During the two days we sat in on two classes, led a discussion of the paper, and met one-on-one with many members of the research group. The bottom line is that I wouldn’t that my hypothesis about “the various tools of interactive and dynamic graphics for data analysis [being] ways to address heterogeneity” was confirmed by these interactions. Except my host disagrees with that conclusion. Obviously more to think and talk about.
Some other things I took away:
A statistician, Di Cook, co-teaching with an English department member, Charles Kostelnick (http://engl.iastate.edu/directory/chkostel) on interpreting and design visual communication. Visual hypothesis testing: Suppose that the treatment is not having a systematic effect, then a scrambled allocation of treatment labels and you don’t see a difference between them and the original data (that is, in a “line up”), then patterns shown in original data are just something you’d see by scrambling.
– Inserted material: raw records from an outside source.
Computed values

crystal, case, method, remark, zero-point energy change on sublimation [kJ mol⁻¹]
sublimation 1/2 Ti2(C6H15NSi)2(NMe2)4(s) → TiC10H27N3Si(g) (C6H15NSi has SMILES CC(C)(C)[Si](C)(C)[N-2]), "crystal of discrete molecules packed in P21/c, 2 f.u. in the primitive cell", rev-vdW-DF2, this method missed its lab check on differences between like compounds, -4.2
"solid Ag(C8H23Si3)(C11H20N2) (C8H23Si3 has SMILES CC[Si-]([Si](C)(C)C)[Si](C)(C)C, C11H20N2 has SMILES CC(C)(C)n1[c-][n+](C(C)(C)C)cc1)", "crystal of discrete molecules packed in P-1, 2 f.u. in the primitive cell", rev-vdW-DF2, this method missed its lab check on differences between like compounds, -3.8
solid Zn(Et)2, "crystal of discrete molecules packed in I41md, 2 f.u. in the primitive cell", rev-vdW-DF2, this method missed its lab check on differences between like compounds, -3.3
solid Nb(C2H6Se)Cl5 (C2H6Se has SMILES C[Se]C), "molecular crystal, space group Cmc21, 2 formula units per primitive cell", rev-vdW-DF2, this method missed its lab check on differences between like compounds, -1.8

{"formula": "AgPSr", "sg": "I4_1md", "xc": "DFT (r2SCAN)", "field gradient Vzz (P) [×10²¹ V/m²]": -4.50, "field gradient's asymmetry (P)": 0.12}
{"formula": "CaO19Ti8Zn2", "sg": "P1", "xc": "DFT (r2SCAN)", "theoretical band gap [eV]": 3.05}
{"formula": "CuMg2Ni", "sg": "Fm-3m", "xc": "DFT (r2SCAN)", "mean Bader charge (Mg) [e]": 1.56, "mean Bader charge (Ni) [e]": -1.66, "mean Bader charge (Cu) [e]": -1.45}
{"formula": "C16H30Si2", "sg": "P-1", "xc": "r2SCAN+rVV10", "mean electron effective mass [electron masses]": 18.00}
{"formula": "C14H24Cl12MnN8Nb6", "sg": "Fm-3m", "xc": "r2SCAN+rVV10", "mean Bader basin volume (Mn) [Å³]": 10.0, "mean Bader basin volume (Nb) [Å³]": 13.6, "mean Bader basin volume (C) [Å³]": 10.7, "mean Bader basin volume (N) [Å³]": 18.7, "mean Bader basin volume (H) [Å³]": 6.0, "mean Bader basin volume (Cl) [Å³]": 27.3}
{"formula": "Au6CoZn12", "sg": "R-3m", "xc": "DFT (r2SCAN)", "mean Bader charge (Co) [e]": 0.07, "mean Bader charge (Au) [e]": -0.66, "mean Bader charge (Zn) [e]": 0.32}
{"formula": "Tl2Ni2TeO6", "sg": "C2/m", "xc": "r2SCAN+U", "field gradient Vzz (Te) [×10²¹ V/m²]": 4.78, "field gradient's asymmetry (Te)": 0.38}
{"formula": "NTa3Ti3", "sg": "Fd-3m", "xc": "DFT (r2SCAN)", "states at the Fermi level per eV per atom of its element (Ti 3d)": 0.99, "states at the Fermi level per eV per atom of its element (Ta 5d)": 0.91, "states at the Fermi level per eV per atom of its element (N 2p)": 0.12}
{"formula": "CuGd2RbSe4", "sg": "Cmcm", "xc": "r2SCAN+rVV10", "electrons per atom (filled shells, Rb 4p)": 6.0, "band centre from the valence band top (filled shells, Rb 4p) [eV]": -10.75, "electrons per atom (filled shells, Gd 5d)": 1.9, "electrons per atom (filled shells, Gd 4f)": 7.1, "band centre from the valence band top (filled shells, Gd 4f) [eV]": -5.17, "electrons per atom (filled shells, Cu 3d)": 9.7}
{"formula": "As4GaNa3Sr3", "sg": "P6_3mc", "xc": "r2SCAN+rVV10", "bulk modulus [GPa]": 38}
{"formula": "AgBiMgTe3", "sg": "P2_1/m", "xc": "r2SCAN+rVV10", "mean Bader basin volume (Ag) [Å³]": 20.5, "mean Bader basin volume (Bi) [Å³]": 27.6, "mean Bader basin volume (Mg) [Å³]": 7.2, "mean Bader basin volume (Te) [Å³]": 40.3}
{"formula": "Al3Au2In", "sg": "P-4m2", "xc": "DFT (r2SCAN)", "states at the Fermi level per eV per atom of its element (Au 5d)": 0.050, "states at the Fermi level per eV per atom of its element (In 5s)": 0.034, "states at the Fermi level per eV per atom of its element (In 5p)": 0.32, "states at the Fermi level per eV per atom of its element (Al 3p)": 0.30}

But if you can pick out the original, then there is a systematic basis to the original data (seehttp://jonathanstray.com/papers/wickham.pdf for an extended discussion)
Beautiful Visualization, ed. J. Steele et al., especially chapter on process of development of a visualization of a wikipedia entry.
Information Visualization (InfoVis) is a large, well-rewarded field now. Practitioners combine stats, computing, and visualization (better than they did 20 years ago).
The discussion mode worked well for the large group of participants (primarily graduate students)— I will give a brief introduction, then participants take turns, say 5 minutes each, to relate how the paper intersects with or stimulates their own thinking (while the author stays quiet, listening). I join in at the end. This approach means that the emphasis is on participants teasing out their own thinking more than on digging into what the author thinks. The participants all found some piece of their work to air in the session. (Given that I didn’t appreciate all the points or their significance, it would have been better if this was the beginning of extended interactions with these people, but I hope some of them follow up amongst themselves. And, maybe, some of them will try the format for discussions that they lead one day.)